Contentious Lucki call not political interference, Nova Scotia mass shooting inquiry finds
Gun policy comments made by then-RCMP commissioner Brenda Lucki in a contentious call to Nova Scotia RCMP officers after the mass shooting in 2020 did not amount to political interference, the Mass Casualty Commission (MCC) final report concludes.
"Lucki's audio recorded remarks about the benefits to police of proposed firearms legislation were ill-timed and poorly expressed, but they were not partisan and they do not show that there had been attempted political interference," reads the commissioner's findings in the report's executive summary.
Questions over whether anyone in the federal government interfered with the RCMP's investigation into the mass shooting became a dominating story in Ottawa in June of last year after documents released as part of the MCC alleged that the tragedy was being used by the Liberals to help push forward a new gun ban.
Central to the claims was that in a meeting several days after the killing rampage that left 22 people dead, Lucki allegedly expressed her disappointment with the Nova Scotia division's handling of press briefings, because she wanted them to release specific information on the firearms used by the perpetrator.
In handwritten notes, Nova Scotia RCMP superintendent Darren Campbell wrote that Lucki indicated she promised then-minister of public safety Bill Blair and Prime Minister Justin Trudeau’s office that the RCMP would release this information, and that this was tied to pending gun control legislation intended to make officers and the public safer.
At the time, the Nova Scotia RCMP — which was under heavy scrutiny for its handling of the case from the start — said releasing additional information would jeopardize the ongoing investigation into the perpetrator’s access to firearms.
Days later, the prime minister announced a ban on 1,500 assault-style weapons, including weapons used in the Nova Scotia shooting. Moving forward on gun control measures was a pre-existing Liberal commitment, dating back to their 2019 election campaign.
At the time, Blair, Lucki and Trudeau all denied that they put any undue influence or pressure on the officers investigating Canada's worst mass shooting.
The MCC's findings appear to have come to the same conclusion but did determine, however, that the meeting "both reflected and contributed to the deterioration of the relationship between [Nova Scotia's] H Division and RCMP national headquarters after the mass casualty."
The report notes that Nova Scotia RCMP leadership and the communications personnel who were on the contentious call "experienced considerable personal and professional strain in the aftermath of the mass casualty," and at the same time national leadership including Lucki were "concerned by what they perceived to be inadequate internal briefing practices and poor public communications."
"The damage from this meeting did not resolve with time," the report states.
Lucki has said repeatedly that she regretted the way she approached the meeting, and the impact her approach had.
This controversy largely played out on Parliament Hill, seeing a House of Commons committee hold a series of hearings in search of a full airing of the facts around the allegations.

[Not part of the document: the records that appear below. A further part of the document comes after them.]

Approximate values from a learned model for known or invented materials (not simulated directly):

[ML-DFT (r2SCAN)] Zr₂IrAl₃ (space group P6₃/mmc, No. 194): elastic constant (C11) = 263 GPa
[ML-DFT (r2SCAN)] RaZn₂GeBiF₁₃ (space group P1̄, No. 2): elastic constant (C11) = 87 GPa
[ML-DFT (r2SCAN)] Ba₁₉Sm₃Al₆Zn₂Pd₁₂ (space group R3, No. 146): elastic constant (C11) = 44 GPa
[ML-DFT (r2SCAN)] SrTi₂Ta₂ (space group P4/mbm, No. 127): elastic constant (C11) = 147 GPa
[ML-DFT (r2SCAN)] Sr2IrRhIn4 (space group Amm2): elastic constant (C11) = 94 GPa
[ML-DFT (r2SCAN)] Zr8Al15In4C2N (space group P1): elastic constant (C11) = 213 GPa
[ML-DFT (r2SCAN)] LaGaAu₆ (space group P4/mmm, No. 123): elastic constant (C11) = 127 GPa
[ML-DFT (r2SCAN)] MgP₃ (space group Pmmn, No. 59): elastic constant (C11) = 126 GPa
[ML-DFT (r2SCAN)] LiPd₅Se₈ (space group F4̄3m, No. 216): elastic constant (C11) = 97 GPa
[ML-DFT (r2SCAN)] CaZn (space group Pm-3m): elastic constant (C11) = 55 GPa
[ML-DFT (r2SCAN)] Hf₃NiAsPRh₃ (space group Pmma, No. 51): elastic constant (C11) = 301 GPa
[ML-DFT (r2SCAN)] Ba₃Zn₅ (space group Cmmm, No. 65): elastic constant (C11) = 41 GPa
[ML-DFT (r2SCAN)] Ca₃GaC (space group R32, No. 155): elastic constant (C11) = 68 GPa
[ML-DFT (r2SCAN)] Cu₂MnGe (space group P4/mmm, No. 123): elastic constant (C11) = 179 GPa
[ML-DFT (r2SCAN)] Ba₂SrCaZrCu (space group Fdd2, No. 43): elastic constant (C11) = 32 GPa
[ML-r²SCAN+U] FeCrSbO6 (space group P-31c): elastic constant (C11) = 356 GPa
[ML-DFT (r2SCAN)] Sr₃Al₁₂Co₆Sb₄ (space group P3m1, No. 156): elastic constant (C11) = 172 GPa
[ML-DFT (r2SCAN)] URePd₄ (space group Pbam, No. 55): elastic constant (C11) = 261 GPa
[ML-DFT (r2SCAN)] Y₁₀Sc₆Cu₆Te₄Ir₉ (space group Im3̄m, No. 229): elastic constant (C11) = 165 GPa
[ML-DFT (r2SCAN)] Sr₅Ag₆Hg₃F₂₂ (space group P2₁2₁2₁, No. 19): elastic constant (C11) = 84 GPa
[ML-DFT (r2SCAN)] Ti2MnGa2 (space group P4/mbm): elastic constant (C11) = 202 GPa
[ML-DFT (r2SCAN)] Lu3Gd5O12 (space group I212121): elastic constant (C11) = 227 GPa
[ML-DFT (r2SCAN)] YSi₂Ag₃Pt₂ (space group P2₁/m, No. 11): elastic constant (C11) = 189 GPa
[ML-DFT (r2SCAN)] CaRuNiB2 (space group I-4m2): elastic constant (C11) = 280 GPa
[ML-r²SCAN+rVV10] Bi₂Sn₃Se₆ (space group R3̄m, No. 166): elastic constant (C11) = 86 GPa
[ML-DFT (r2SCAN)] Bi₂Pd₉Sb (space group P4/mmm, No. 123): elastic constant (C11) = 187 GPa
[ML-r²SCAN+rVV10] ZnCl₂ (space group Ibam, No. 72): elastic constant (C11) = 21 GPa
[ML-DFT (r2SCAN)] URh₂In₂ (space group P4/mbm, No. 127): elastic constant (C11) = 167 GPa
[ML-DFT (r2SCAN)] Sb₂IrPdGe₄ (space group Amm2, No. 38): elastic constant (C11) = 176 GPa
[ML-DFT (r2SCAN)] PtTi₂ (space group Cccm, No. 66): elastic constant (C11) = 271 GPa
[ML-DFT (r2SCAN)] Ni₃Mn₄Al (space group C2/m, No. 12): elastic constant (C11) = 226 GPa
[ML-DFT (r2SCAN)] Y10Si3Se7 (space group C2/m): elastic constant (C11) = 145 GPa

ML estimates (not simulated directly).

ML-r2SCAN run on MnGdCr4S8 [F-43m] finished: Debye temperature ΘD based on the mean phonon frequency ⟨ω⟩ = 443 K
ML-r2SCAN run on Y4Cu2RhSN4F5 [P3m1] finished: Debye temperature ΘD based on the mean phonon frequency ⟨ω⟩ = 545 K
ML-r2SCAN+U run on monoclinic CoSrP₂O₇ [#14] finished: Debye temperature ΘD based on the mean phonon frequency ⟨ω⟩ = 911 K
ML-r2SCAN run on tetragonal GaMnSi [#107] finished: Debye temperature ΘD based on the mean phonon frequency ⟨ω⟩ = 502 K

It also became part of the commission's extensive hearings, and in October 2022, partial recordings of the tense meeting were released.
Though, in the context of the thousands of pages released Wednesday, this was a minor takeaway in a sea of findings on the RCMP's failures before, during, and after the tragedy.
One of the most significant recommendation's made by the commission is for the federal government to advance further gun control efforts, including reforming the classification system for firearms and prohibit "all semi-automatic handguns and all semi-automatic rifles and shotguns that discharge centre-fire ammunition and that are designed to accept detachable magazines with capacities of more than five rounds."
A Liberal proposal to further tighten gun laws to include “red flag” provisions and restrict legal access to handguns remains before Parliament, after a proposed amendment to enshrine in law a definition for "assault-style" weapons, became a point of contention.
Lucki retired as RCMP commissioner just two weeks before the report was released. The commission said it had secured a personal promise that she'd champion implementing the MCC's recommendations, and it is now expecting her successor to uphold that commitment.
On Thursday, interim RCMP commissioner Mike Duheme said while he can't change what happened, he's committed to seeing the national police force improve.
Reacting to the report's findings on Parliament Hill on Thursday, Blair said he thinks the report "correctly" concluded "that there was no partisanship, and certainly no interference in this case."
"I know that there had been some speculation and even some innuendo about that at the time, but quite frankly, I think that’s a distraction from the real issues," Blair said. "This is a tragic event for the families and the communities in which this took place, and it demands the best response from all orders of government, from the RCMP, from all of us."